THE TAIRA POETS
A lecture by Dr. Anne Commons (University of Alberta)
5:00 pm on February 16 (Thursday)
Asian Centre, room 604
Readers of the Heike monogatari will be familiar with the dramatic episode in which Taira no Tadanori delays his departure from the capital as the Minamoto forces approach to deliver his personal poetry collection to the poet Fujiwara no Shunzei in the hope that it will—unlike Tadanori himself—survive the war. This episode can be taken as one of the many in the Heike monogatari through which the Taira are depicted to an exaggerated degree as courtly and aristocratic rather than martial.
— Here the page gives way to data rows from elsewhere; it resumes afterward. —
Surrogate-model predictions

According to estimated r2SCAN+rVV10, the In (101) [I4/mmm]/GaAs (100) [F4̄3m] interface (remark: this method failed a lab check: work of separation) has a work of separation of 1.2 J/m².
At the estimated r2SCAN+rVV10 level, the FePt (100) [P4/mmm]/V₃S (110) [I4̄2m] interface shows a work of separation of 4 J/m².
At the estimated r2SCAN+rVV10 level, the Na (100) [Im3̄m]/Pd (100) [Fm3̄m] interface shows a work of separation of 1.9 J/m².
According to estimated r2SCAN+rVV10, the ScB₂ (0001) [P6/mmm]/LaRu₂ (100) [Fd3̄m] interface has a work of separation of 5.1 J/m².
At the estimated r2SCAN+rVV10 level, the MoO₂ (001) [P4₂/mnm]/Nb₃Al₂C (100) [P4₁32] interface shows a work of separation of 3.2 J/m².
According to estimated r2SCAN+rVV10, P6/mmm NbAu2(10-11) on P6/mmm NbB2(10-11) has a work of separation of 3.2 J/m².
At the estimated r2SCAN+rVV10 level, Cmc21 WP2(111) on P6/mmm MgB2(10-10) shows a work of separation of 3 J/m².
At the estimated r2SCAN+rVV10 level, the CdAs₂ (100) [I4₁22]/InTaO₄ (010) [P2/c] interface shows a work of separation of 0.8 J/m².
According to estimated r2SCAN+rVV10, the MgB₂ (101̄1) [P6/mmm]/ZrNi₃ (101̄0) [P6₃/mmc] interface has a work of separation of 3.8 J/m².
According to estimated r2SCAN+rVV10, the Ag₃Sn (001) [Pmmn]/Mo₂B (101) [I4/mcm] interface has a work of separation of 2.8 J/m².
According to estimated r2SCAN+rVV10, the Dy (101̄0) [P6₃/mmc]/Th₃N₄ (0001) [R3̄m] interface (remark: this method failed a lab check: work of separation) has a work of separation of 1.9 J/m².
At the estimated r2SCAN+rVV10 level, the Rh (001)–Sr-terminated SrMoO₃ (001) interface (remark: this method has passed no lab check, and failed one on pairs that react) shows a work of separation of 1.7 J/m².
According to estimated r2SCAN+rVV10, the Co (110) [Fm3̄m]/BaPd (010) [Cmcm] interface has a work of separation of 1.7 J/m².
According to estimated r2SCAN+rVV10, the CoSi₂ (110) [Fm3̄m]/VP (101̄0) [P6₃/mmc] interface has a work of separation of 2.9 J/m².
According to estimated r2SCAN+rVV10, the Ge₂As₂Te₅ (0001) [P3̄m1]/ZnTe (111)A [F4̄3m] interface has a work of separation of 0.3 J/m².
At the estimated r2SCAN+rVV10 level, the La (111) [Fm3̄m]/HfSiO₄ (101) [I4₁/amd] interface (remark: this method failed a lab check: work of separation) shows a work of separation of 1.8 J/m².
According to estimated r2SCAN+rVV10, the V₃Ge (100) [Pm3̄n]/KH (110) [Fm3̄m] interface (remark: this method failed a lab check: work of separation) has a work of separation of 1.1 J/m².
At the estimated r2SCAN+rVV10 level, the Bi₄Se₃ (0001) [R3̄m]/KF (100) [Fm3̄m] interface (remark: this method failed a lab check: work of separation) shows a work of separation of 0.2 J/m².
At the estimated r2SCAN+rVV10 level, the Rh (110) [Fm3̄m]/SrF₂ (110) [Fm3̄m] interface (remark: this method failed a lab check: work of separation) shows a work of separation of 0.7 J/m².
According to estimated r2SCAN+rVV10, Pnma Pt2Ge3(100) on I4/mmm Rb2HgO2(001) (remark: this method failed a lab check: work of separation) has a work of separation of 0.5 J/m².
According to estimated r2SCAN+rVV10, the NiSb₂ (010) [Pnnm]/CdCN₂ (011̄2) [R3̄m] interface (remark: this method failed a lab check: work of separation) has a work of separation of 0.5 J/m².
According to estimated r2SCAN+rVV10, the Ir (100) [Fm3̄m]/VB₂ (101̄2) [P6/mmm] interface has a work of separation of 5.7 J/m².
At the estimated r2SCAN+rVV10 level, the Sc₂C (0001) [P3̄m1]/Hf₅Si₃ (0001) [P6₃/mcm] interface shows a work of separation of 2.8 J/m².
At the estimated r2SCAN+rVV10 level, Pm-3m ScRh3(110) on I4/mcm Mo5Si3(110) shows a work of separation of 4.7 J/m².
Surrogate-model predictions

2H-MoS2 [P63/mmc], N on S's site next to a vacancy of Mo | ML-HSE06 (remark: shallow levels aren't counted) | (−2/−3) level's depth below the conduction band minimum: 0.17 eV
2H-WSe2 [P63/mmc], As on W's site next to Cd on W's site | estimated HSE06 (remark: shallow levels aren't counted) | (0/−1) level's depth below the conduction band minimum: 1.16 eV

Surrogate-model predictions

compound, space group, system, theory, remark, result
cubic Sc2O3, Ia-3, Cu substituting for Sc paired with a single C atom replacing O at nearest-neighbour distance, estimated HSE06, shallow levels aren't counted, -2/-3 level relative to the VBM 4.28 eV
4H-SiC, -, B on the Si site paired with substitutional Mg on the Si sublattice, ML-estimated HSE06, shallow levels aren't counted, ε(+1/0) above the valence band maximum 0.13 eV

Machine-learning estimates, not calculations

Ca$_{3}$AsN(100) with an YGe(111) overlayer by ML-estimated r²SCAN+rVV10 (remark: this method failed a lab check: work of separation) → separation work 1 J m⁻²
Co$_{2}$MnSi(110) with an In(110) overlayer by ML-estimated r²SCAN+rVV10 → separation work 2.2 J m⁻²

Approximate values: calculated results with some random noise added.

Checked the approximate r²SCAN site-energy difference ΔE (Al$_{0.25}$Ga$_{0.75}$N interior − GaN interior) for Te replacing N at the interface between Al$_{0.25}$Ga$_{0.75}$N and the GaN(0001) substrate (2.85 × 10¹⁴ atoms per square centimeter) and got about 0.2 eV.
Modelling In in place of Ge or Si at the interface of Ge on Si(111) (1.95×10¹⁴ per cm²) with approximate HSE, one finds that the partition energy ΔE$_{part}$ (in Ge relative to in Si) is about -0.51 eV.
As for the Ge/Si(110) heterojunction with Al on an interfacial Ge or Si site (1.59 × 10¹⁴ atoms per square centimeter), the partition energy ΔE$_{part}$ (in Ge relative to in Si) with approximate r²SCAN comes out at -0.64 eV.
Question: For sulfur occupying Ge or Si lattice sites at the interface of Si$_{0.75}$Ge$_{0.25}$ on (110)-oriented silicon (1.19 × 10¹⁴ atoms per square centimeter) (remark: the alloy is an ordered stand-in), what is the transfer energy from bulk Si to bulk Si$_{0.75}$Ge$_{0.25}$ in approximate r²SCAN? Answer: about -0.18 eV.
Approximate r²SCAN | Se in place of Ge or Si at the interface of Ge on Si(110) (1.59×10¹⁴ per cm²) | partition energy ΔE$_{part}$ (in Ge relative to in Si) | about -0.2 eV

Calculated results with some random noise added

Crystal, Symmetry, Case, Functional, Remark, Result
HfO2, Pca21, "interstitial Ar atom in the 0 charge state, polar orthorhombic", approximate r2SCAN, -, activation energy for migration (along [1 0 0]) 1.6 eV
wurtzite GaN, -, Si at a Ga site beside F at a N site, approximate HSE06, -, binding energy with the Fermi level at mid-gap -0.96 eV
bixbyite In2O3, Ia-3, Mg_In-V_In complex, approximate HSE06, Mg_In–v_In(-4) may not be converged, transition level for -3/-4 relative to the VBM 2.11 eV
diamond, -, As on C's site next to interstitial C, approximate HSE06, -, pair binding energy (As_C(+1) + C_i(-1) → As_C–C_i(0)) 4.06 eV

However, the Heike monogatari scenes that depict prominent Taira composing poetry do reflect the activities of men such as Taira no Tsunemori, Tadanori, and Tsunemasa, who formed the core of the Taira poetry circle (Heike kadan), a poetic group that rivalled the regent’s poetry circle for influence in the 1170s and early 1180s. Although the Taira’s contribution to the cultural life of the capital seems to have often been overlooked, the Taira poets occupy a position of considerable significance due to their prominent role in poetic circles during the turbulent late twelfth century, a time when not only the content but also the practice of poetry were assuming forms that would come to be regarded as characteristically medieval. In this paper I shall examine the role and significance of the Ise Taira poets in the cultural spheres of their time, in terms of both their poetic style and their mode of poetic practice, particularly their organisation into a family-based poetic association.